TASK DETAILS = In the records below, begin at the line containing "amorphous Se-Sb-In-Te (30" and end at the line containing "amorphous B61Y39 oxide"; quote every line in that span exactly, including both boundary lines, and no others.

Stored data entries
|---|

{"compound": "monoclinic In₃P₂As", "space_group": "Cm, No. 8", "method": "PET-MAD-S 1.6+D3(BJ) (machine-learned potential)", "formation energy [eV per atom]": -0.35}
{"compound": "orthorhombic Si₃Ge₂Sn", "space_group": "Imm2, No. 44", "method": "MS2", "remark": "doubtful: it includes the strain energy of another functional's geometry", "formation energy [eV per atom]": 0.12}
{"compound": "tetragonal Zr₂TiN₃", "space_group": "I4/mmm, No. 139", "method": "PBE", "formation energy [eV per atom]": -1.70}
{"compound": "rhombohedral HfSiC₂", "space_group": "R3m, No. 160", "method": "r2SCAN", "formation energy [eV per atom]": -0.15}
{"compound": "rhombohedral PbHgS₂", "space_group": "R3m, No. 160", "method": "LAK", "remark": "doubtful: it includes the strain energy of another functional's geometry", "formation energy [eV per atom]": -0.34}
{"compound": "L12 Fe3Ga", "space_group": "Pm-3m", "method": "PBE", "remark": "doubtful: it includes the strain energy of another functional's geometry", "formation energy [eV per atom]": -0.12}
{"compound": "rhombohedral SnGe₃", "space_group": "R3m, No. 160", "method": "PBE", "formation energy [eV per atom]": 0.04}
{"compound": "In2GaAl3P6", "space_group": "Cm", "method": "PBEsol", "formation energy [eV per atom]": -0.41}
{"compound": "orthorhombic CoIr₂Si₆", "space_group": "Immm, No. 71", "method": "LDA", "remark": "doubtful: it includes the strain energy of another functional's geometry", "formation energy [eV per atom]": -0.56}
{"compound": "2H-tantalum disulphide", "system": "nanosheet, 1 monolayer", "method": "PBE+D3(BJ)", "formation energy [eV per atom]": -1.08}
{"compound": "HfTiSi2", "space_group": "P21/m", "method": "PBEsol", "formation energy [eV per atom]": -0.85}
{"compound": "orthorhombic ditantalum pentoxide", "space_group": "Cmmm, No. 65", "observed": "Ta2O5 (phase not stated): formation enthalpy -2090 kJ/mol (298 K)", "method": "SCAN", "remark": "doubtful: it includes the strain energy of another functional's geometry", "formation energy [eV per atom]": -3.08}
{"compound": "monoclinic CdZnMo₂O₈", "space_group": "P2, No. 3", "method": "MS2", "remark": "doubtful: it includes the strain energy of another functional's geometry", "formation energy [eV per atom]": -1.72}
{"compound": "orthorhombic NbMoWReS₈", "space_group": "Pmm2, No. 25", "method": "PET-MAD-S 1.6 (machine-learned potential)", "remark": "doubtful: it includes the strain energy of another functional's geometry", "formation energy [eV per atom]": -0.90}
{"compound": "GeSi11", "space_group": "P-4m2", "method": "PET-OMat-S (machine-learned potential)", "formation energy [eV per atom]": 0.01}
{"compound": "monoclinic silicon(IV) oxide", "space_group": "Cc, No. 9", "observed": "formation enthalpy -907.4 kJ/mol, or -3.135 eV/atom (298.15 K, assessed thermochemical data)", "method": "SevenNet-l3i5 (machine-learned potential)", "formation energy [eV per atom]": -2.80}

Simulation summary

- SrTiO₃ (strontium titanium oxide) (P2₁/m), (100) surface, 10.8 Å thick layer: LDA+U (remark: doubtful: it includes the strain energy of another functional's geometry) specific surface energy 1.0 J/m^2
- Rh₃V (Pm-3m), (311) surface, 6.8 Å thick layer: DFT-r2SCAN specific surface energy 2.8 J/m^2
- Pd2ZnIn (Fm-3m), (110) surface, 8.9 Å film: MACE-MPA-0 (machine-learned potential) specific surface energy 0.9 J/m^2
- GaIn₄As₅ (I-4), (100) surface, 19.0 Å thick layer: DFT-r2SCAN specific surface energy 0.9 J/m^2
- Ni₂PdFe₂ (P4/mbm), (100) surface, 6.7 Å thick layer: PBEsol+SOC specific surface energy 2.2 J/m^2
- ZnCdSSe (Pm), (010) surface, 18.1 Å thick layer: Stillinger-Weber (force field) specific surface energy 0.9 J/m^2
- RhTi₂Si₂ (P4/mbm), (100) surface, 6.1 Å thick layer: optB86b-vdW (remark: doubtful: it includes the strain energy of another functional's geometry) specific surface energy 2.5 J/m^2
- Mo8Ru (I4/mmm), (110) surface, 19.8 Å film: PET-OMAD-S (machine-learned potential) specific surface energy 3.1 J/m^2
- Sc₂SbBi (Pbcm), (100) surface, 8.3 Å thick layer: DFT-PBEsol specific surface energy 1.0 J/m^2
- Cu₄Ag₃ (Cm), (010) surface, 4.1 Å thick layer: DFT-PBEsol specific surface energy 1.5 J/m^2
- YScCr2O8 (I-4m2), (100) surface, 6.9 Å film: DFT-PBEsol specific surface energy 0.5 J/m^2
- Sn₂Cu₄Sr (I4/mcm), (101) surface, 14.0 Å thick layer: r2SCAN+SOC (remark: doubtful: it includes the strain energy of another functional's geometry) specific surface energy 1.0 J/m^2
- AlAuCa (P4/nmm), (100) surface, 10.7 Å thick layer: r2SCAN+SOC specific surface energy 1.0 J/m^2
- In₄Sr₃Ge₂ (C2/m), (110) surface, 4.3 Å thick layer: PET-OMat-S (machine-learned potential) specific surface energy 0.5 J/m^2
- Ba4LaO5 (I4), (100) surface, 17.1 Å film: DFT-PBEsol specific surface energy 0.6 J/m^2
- Al₄PdSi (I4₁/amd), (110) surface, 8.4 Å thick layer: DFT-r2SCAN specific surface energy 1.1 J/m^2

Simulation summary

Task: estimate the HSE06 result for Na2GeS3 (P21/c).
Answer: lattice thermal conductivity in its best direction at 300 K by the Boltzmann equation in HSE06 1.02 W/(m K)

Task: estimate the r²SCAN result for double perovskite Ba2YSbO6 (Fm-3m).
Answer: shear modulus 86 GPa and Young's modulus 216 GPa

Task: estimate the isotropic Eliashberg theory in r2SCAN result for LuNb2B4 (Immm).
Answer: superconducting temperature by isotropic Eliashberg theory in r2SCAN 0.0 K

Task: estimate the r²SCAN result for BaAgS2O8 (C2/m).
Answer: net moment 0.00 μB/atom

Task: estimate the derived from AMSET without the carriers' screening of phonons (r2SCAN's bands fitted to HSE06's, with spin-orbit coupling), and from the phonons' Boltzmann equation (r2SCAN+rVV10) result for CdSbS2Br (C2/m).
Answer: peak figure of merit with holes at 600 K for the lattice scaled from 300 K 0.358

Q: What does r²SCAN give for the (011) surface of GaSiO3 (P1)?
A: The surface energy is 0.49 J/m2.

Q: What does r2SCAN's bands fitted to HSE06's (with spin-orbit coupling) give for BeCdSe2 (Pna21)?
A: The band gap of the bands used, in HSE06 with spin-orbit coupling is 2.73 eV.

Task: estimate the r²SCAN result for GdTaB4 (Pbam).
Answer: energy of formation -0.66 eV/atom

When a pair made of aluminum at the silicon position and a hydrogen interstitial defect (Al_Si–Hᵢ) in 4H-carborundum (4H polytype, charge -1, spin 1/2, on the quasi-cubic site of Si, about Cs symmetry, nucleus: C with 3 Si at 1.85 to 1.87 Å, 1 Al at 1.99 Å and 1 H at 2.06 Å, 2.06 Å from the atom with the most spin, mean of 2 alike) is calculated with HSE06 hybrid DFT (remark: this charge is never the stable one), the ¹³C hyperfine A-tensor eigenvalue closest to zero is 30.7 MHz, the middle principal component of the carbon-13 HFC tensor (ordered by magnitude) is 30.8 MHz, the ¹³C hyperfine tensor eigenvalue with the largest absolute value is 46.6 MHz and the core contribution to A_iso(¹³C) is -4.43 MHz.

Formula & Theory & Remark & Result \\
\hline
amorphous Se$_{0.79}$Ge$_{0.21}$ & r2SCAN+rVV10 & a learned potential made the glass & mass density 4.176 g cm⁻³; modulus of elasticity in tension 13.7 GPa; mean number of nearest neighbours 2.42; mean nearest-neighbour bond distance 2.375 angstrom; E$_{form}$ -0.104 eV atom⁻¹ \\
amorphous Si$_{0.94}$Ti$_{0.06}$O$_x$ & a learned potential & - & mass density 2.211 g cm⁻³; atomic number density ρ$_0$ 65.20 atoms/nm³; average coordination number of the cations 4.006 \\
amorphous Zr70Mo15W15 & r2SCAN meta-GGA & a learned potential made the glass & mass density 8.369 g cm⁻³; mean number of nearest neighbours 12.5; mean nearest-neighbour bond distance 3.115 angstrom; E$_{form}$ 0.162 eV atom⁻¹ \\
amorphous Si$_{0.5}$B$_{0.45}$Zr$_{0.05}$O$_{1.78}$ & r2SCAN+rVV10 & a learned potential made the glass & mass density 2.250 g cm⁻³; modulus of elasticity in tension 47.8 GPa; average coordination number of the cations 3.59; mean nearest-neighbour bond distance 1.550 angstrom; E$_{form}$ -2.82 eV atom⁻¹ \\
amorphous Mo-B-Ti (40 at.% B and 10 at.% Ti, balance Mo) & r2SCAN meta-GGA & a learned potential made the glass & mass density 7.942 g cm⁻³; mean number of nearest neighbours 11.5; mean nearest-neighbour bond distance 2.578 angstrom; E$_{form}$ -0.194 eV atom⁻¹ \\
amorphous Si69B31 oxynitride with 15% N & r2SCAN+rVV10 & a learned potential made the glass & mass density 2.098 g cm⁻³; modulus of elasticity in tension 54.4 GPa; average coordination number of the cations 3.64; mean nearest-neighbour bond distance 1.578 angstrom; E$_{form}$ -2.50 eV atom⁻¹ \\
amorphous Se-Sb-In-Te (30 at.% Sb, 10 at.% In and 10 at.% Te, balance Se) & r2SCAN+rVV10 & a learned potential made the glass & mass density 5.376 g cm⁻³; modulus of elasticity in tension 20.8 GPa; mean number of nearest neighbours 2.86; mean nearest-neighbour bond distance 2.704 angstrom; E$_{form}$ -0.250 eV atom⁻¹ \\
amorphous Se$_{0.5}$Te$_{0.36}$Ge$_{0.14}$ & r2SCAN+rVV10 & a learned potential made the glass & mass density 4.809 g cm⁻³; modulus of elasticity in tension 15.6 GPa; mean number of nearest neighbours 2.33; mean nearest-neighbour bond distance 2.516 angstrom; E$_{form}$ -0.0252 eV atom⁻¹ \\
amorphous S$_{0.45}$As$_{0.4}$Ga$_{0.15}$ & a learned potential & - & mass density 3.577 g cm⁻³; atomic number density ρ$_0$ 39.27 atoms/nm³; mean number of nearest neighbours per atom 2.783 \\
amorphous B61Y39 oxide & r2SCAN+rVV10 & a learned potential made the glass & mass density 3.666 g cm⁻³; modulus of elasticity in tension 81.8 GPa; average coordination number of the cations 4.62; mean nearest-neighbour bond distance 1.941 angstrom; E$_{form}$ -3.13 eV atom⁻¹ \\
amorphous Al50Si50 oxide & r2SCAN+rVV10 & a learned potential made the glass & mass density 2.562 g cm⁻³; modulus of elasticity in tension 86.5 GPa; average coordination number of the cations 4.17; mean nearest-neighbour bond distance 1.713 angstrom; E$_{form}$ -3.04 eV atom⁻¹ \\
amorphous Si81Ta19 oxynitride with 30% N & a learned potential & - & mass density 3.629 g cm⁻³; atomic number density ρ$_0$ 72.33 atoms/nm³; average coordination number of the cations 4.183 \\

Calculated properties

We ran r2SCAN+rVV10 on SiMe2Cl2 adsorbed on bare Rh(111) (molecularly adsorbed at 1.01 per nm²) (remark: at best metastable, as a reacted form is lower in r2SCAN+rVV10) and found that its shortest bond from adsorbate Cl to surface Rh is 2.60 Å, its largest change in Si-Cl bond length on adsorption is 0.025 Å and its largest change in Si-C bond length on adsorption is -0.010 Å.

Computed values

Crystal, System, Method, Remark, Formation energy [eV]
GaSb (gallium antimonide), "neutral Ga antisite on the Sb site (Ga_Sb), 32-atom simulation cell, Sb-rich chemical potentials", DFT (PBE), doubtful, 1.45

|---|

RESPONSE =
amorphous Se-Sb-In-Te (30 at.% Sb, 10 at.% In and 10 at.% Te, balance Se) & r2SCAN+rVV10 & a learned potential made the glass & mass density 5.376 g cm⁻³; modulus of elasticity in tension 20.8 GPa; mean number of nearest neighbours 2.86; mean nearest-neighbour bond distance 2.704 angstrom; E$_{form}$ -0.250 eV atom⁻¹ \\
amorphous Se$_{0.5}$Te$_{0.36}$Ge$_{0.14}$ & r2SCAN+rVV10 & a learned potential made the glass & mass density 4.809 g cm⁻³; modulus of elasticity in tension 15.6 GPa; mean number of nearest neighbours 2.33; mean nearest-neighbour bond distance 2.516 angstrom; E$_{form}$ -0.0252 eV atom⁻¹ \\
amorphous S$_{0.45}$As$_{0.4}$Ga$_{0.15}$ & a learned potential & - & mass density 3.577 g cm⁻³; atomic number density ρ$_0$ 39.27 atoms/nm³; mean number of nearest neighbours per atom 2.783 \\
amorphous B61Y39 oxide & r2SCAN+rVV10 & a learned potential made the glass & mass density 3.666 g cm⁻³; modulus of elasticity in tension 81.8 GPa; average coordination number of the cations 4.62; mean nearest-neighbour bond distance 1.941 angstrom; E$_{form}$ -3.13 eV atom⁻¹ \\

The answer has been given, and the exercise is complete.